▸ TASK INSTRUCTIONS:
Your task is to restate exactly the lines from the one holding "N(E) within ~0.2 eV of EF: 0.647" to the end of the entries below, inclusive.

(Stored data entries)
Computed values

| Crystal | Space group | System | measured | Functional | Remark | Result |
|---|---|---|---|---|---|---|
| SrCaNi4F12 | C2/m | +2% biaxial strain in the (001) plane, other dimensions held | - | HSE06 | - | maximum local spin moment 1.796 μB; strain energy 4.813 meV/atom; avg. in-plane stress (+ = tension) 3.205 GPa |
| Pb₂FeTaO₆ | Pmm2 | uniaxial strain ε = -1% along [001] | unstrained Pb2FeTaO6 (alloy, R3m): ordered moment 3.08 μB (for Fe, 10 K, neutron powder diffraction) | r²SCAN+SOC | not the ground state | maximum local spin moment 4.123 μB; largest orbital moment magnitude on any atom 0.015 μB |
| In₂Ga₂ZnCuO₈ | Pm | uniaxial strain ε = -1% along [010] | - | HSE06 | - | maximum local spin moment 0.776 μB |
| NpCl3 | P63/m | - | - | PBEsol+SOC | - | maximum local spin moment 3.615 μB; largest orbital moment magnitude on any atom 4.606 μB |
| inverse spinel Fe₃O₄ | - | uniaxial strain ε = +2% along [110] | unstrained Fe3O4 (Fd-3m): ordered moment 3.82 μB (single crystal, for Fe, 298 K, A (tetrahedral) site, 1.2% Ti, room temperature uncertain) | HSE06 | - | maximum local spin moment 4.036 μB |
| BaMoSe₃ | P6₃/mmc | - | - | HSE12s | - | maximum local spin moment 1.617 μB |
| MgVO₃ | Cmcm | (010) in-plane biaxial strain of -2% | - | OFR2 | - | maximum local spin moment 0.987 μB; median of the optical transition energies 6.920 eV |
| La₆IrO₁₂ | R3̄ | (0001) in-plane biaxial strain of +2% | - | mBEEF | - | maximum local spin moment 1.586 μB |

## Cu2AsCl in P3m1, No. 156
BLYP results
N(E) within ~0.2 eV of EF: 0.425 states/eV per atom
mean Fermi velocity ⟨vF⟩: 4.384 10⁵ m/s

## Y3GeTe2 (100) in Immm, No. 71, 8.4 Å thick film
DFT (PBEsol) results
N(E) within ~0.2 eV of EF: 0.504 states/eV per atom

## BaIr2In5 (100) in Immm, No. 71, 6.5 Å thick film
DFT (r2SCAN) results
N(E) within ~0.2 eV of EF: 0.499 states/eV per atom

## Y4AgIn (110) in P4/mmm, No. 123, 7.5 Å thick film
DFT (PBEsol) results
N(E) within ~0.2 eV of EF: 1.112 states/eV per atom

## Sc2Ti2Sn2N (001) in I4/mmm, No. 139, 7.4 Å thick film
DFT-LDA results
N(E) within ~0.2 eV of EF: 0.799 states/eV per atom

## ScIrCoGa in F-43m, (110) surface, 8.6 Å film
DFT (r2SCAN) results
remark: doubtful: the cells may be in different spin or electronic states, so their differences needn't come from the stated change
N(E) within ~0.2 eV of EF: 0.651 states/eV per atom

## V2Ni3 (001) in Cmcm, No. 63, 4.1 Å thick film
PBEsol+SOC results
N(E) within ~0.2 eV of EF: 1.441 states/eV per atom
maximum local spin moment: 0.351 μ_B
maximum on-site orbital magnetic moment (absolute value): 0.003 μ_B

## Rh5Co (10-10) in P-3m1, No. 164, 4.6 Å thick film
r2SCAN+rVV10 results
N(E) within ~0.2 eV of EF: 1.216 states/eV per atom
spin polarization P close to the Fermi level: -13.20 %
maximum local spin moment: 2.242 μ_B

## TiBi4 in C2/c, (001) surface, 9.0 Å film
HISS results
N(E) within ~0.2 eV of EF: 0.464 states/eV per atom

## BaCuSi in P-6m2, (11-20) surface, 6.2 Å film
DFT (r2SCAN) results
N(E) within ~0.2 eV of EF: 0.653 states/eV per atom

## IrRh2Pt (11-20) in R-3m, No. 166, 8.1 Å thick film
DFT (r2SCAN) results
N(E) within ~0.2 eV of EF: 1.488 states/eV per atom

## FeNiCu2 in P4mm, No. 99
DFT-LDA results
N(E) within ~0.2 eV of EF: 0.751 states/eV per atom
mean Fermi velocity ⟨vF⟩: 3.629 10⁵ m/s
spin polarization P close to the Fermi level: -38.92 %
maximum local spin moment: 2.411 μ_B

## Mg4Ag3Ge in R-3m
hybrid DFT (HSE06) results
N(E) within ~0.2 eV of EF: 0.256 states/eV per atom

## AuZn5 (001) in P2_1/m, No. 11, 11.3 Å thick film
DFT (PBEsol) results
remark: doubtful
N(E) within ~0.2 eV of EF: 0.266 states/eV per atom

## CrWCN (11-20) in P3m1, No. 156, 4.2 Å thick film
hybrid DFT (HSE06) results
N(E) within ~0.2 eV of EF: 0.247 states/eV per atom
spin polarization P close to the Fermi level: 22.28 %
maximum local spin moment: 1.911 μ_B

## Ti7Rh in Immm, (100) surface, 7.7 Å film
vdW-DF3-opt2 results
N(E) within ~0.2 eV of EF: 1.522 states/eV per atom

## HfTi2AlN (110) in Cmcm, No. 63, 8.9 Å thick film
hybrid DFT (HSE06) results
N(E) within ~0.2 eV of EF: 0.540 states/eV per atom

## Zr2FeIn in P4/mmm, (110) surface, 8.9 Å film
DFT-LDA results
N(E) within ~0.2 eV of EF: 0.734 states/eV per atom
maximum local spin moment: 0.001 μ_B

## TaIr2, (010) film, about 12 Å thick, with Rh for the outermost Ir
DFT (r2SCAN) results
N(E) within ~0.2 eV of EF: 0.508 states/eV per atom

## Sc4Rh2CuZn (10-10) in R-3m, No. 166, 6.6 Å thick film
hybrid DFT (HSE06) results
N(E) within ~0.2 eV of EF: 0.540 states/eV per atom

## Sc4S in R-3m, No. 166
DFT (PBEsol) results
N(E) within ~0.2 eV of EF: 1.321 states/eV per atom
VRH shear modulus G: 30.53 GPa
E_VRH: 79.12 GPa
elastic stiffness c11: 120.0 GPa
elastic stiffness c12: 42.27 GPa
elastic stiffness c13: 31.40 GPa

## V5Ge (100) in Cmmm, No. 65, 6.2 Å thick film
hybrid DFT (HSE06) results
N(E) within ~0.2 eV of EF: 0.647 states/eV per atom

## Nb3Au2 (110) in I4/mmm, No. 139, 9.5 Å thick film
HISS results
N(E) within ~0.2 eV of EF: 0.517 states/eV per atom

## BaMg2AgZn in I4mm, (100) surface, 4.6 Å film
DFT (PBEsol) results
remark: doubtful
N(E) within ~0.2 eV of EF: 0.627 states/eV per atom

▸ WRITTEN SOLUTION:
N(E) within ~0.2 eV of EF: 0.647 states/eV per atom

## Nb3Au2 (110) in I4/mmm, No. 139, 9.5 Å thick film
HISS results
N(E) within ~0.2 eV of EF: 0.517 states/eV per atom

## BaMg2AgZn in I4mm, (100) surface, 4.6 Å film
DFT (PBEsol) results
remark: doubtful
N(E) within ~0.2 eV of EF: 0.627 states/eV per atom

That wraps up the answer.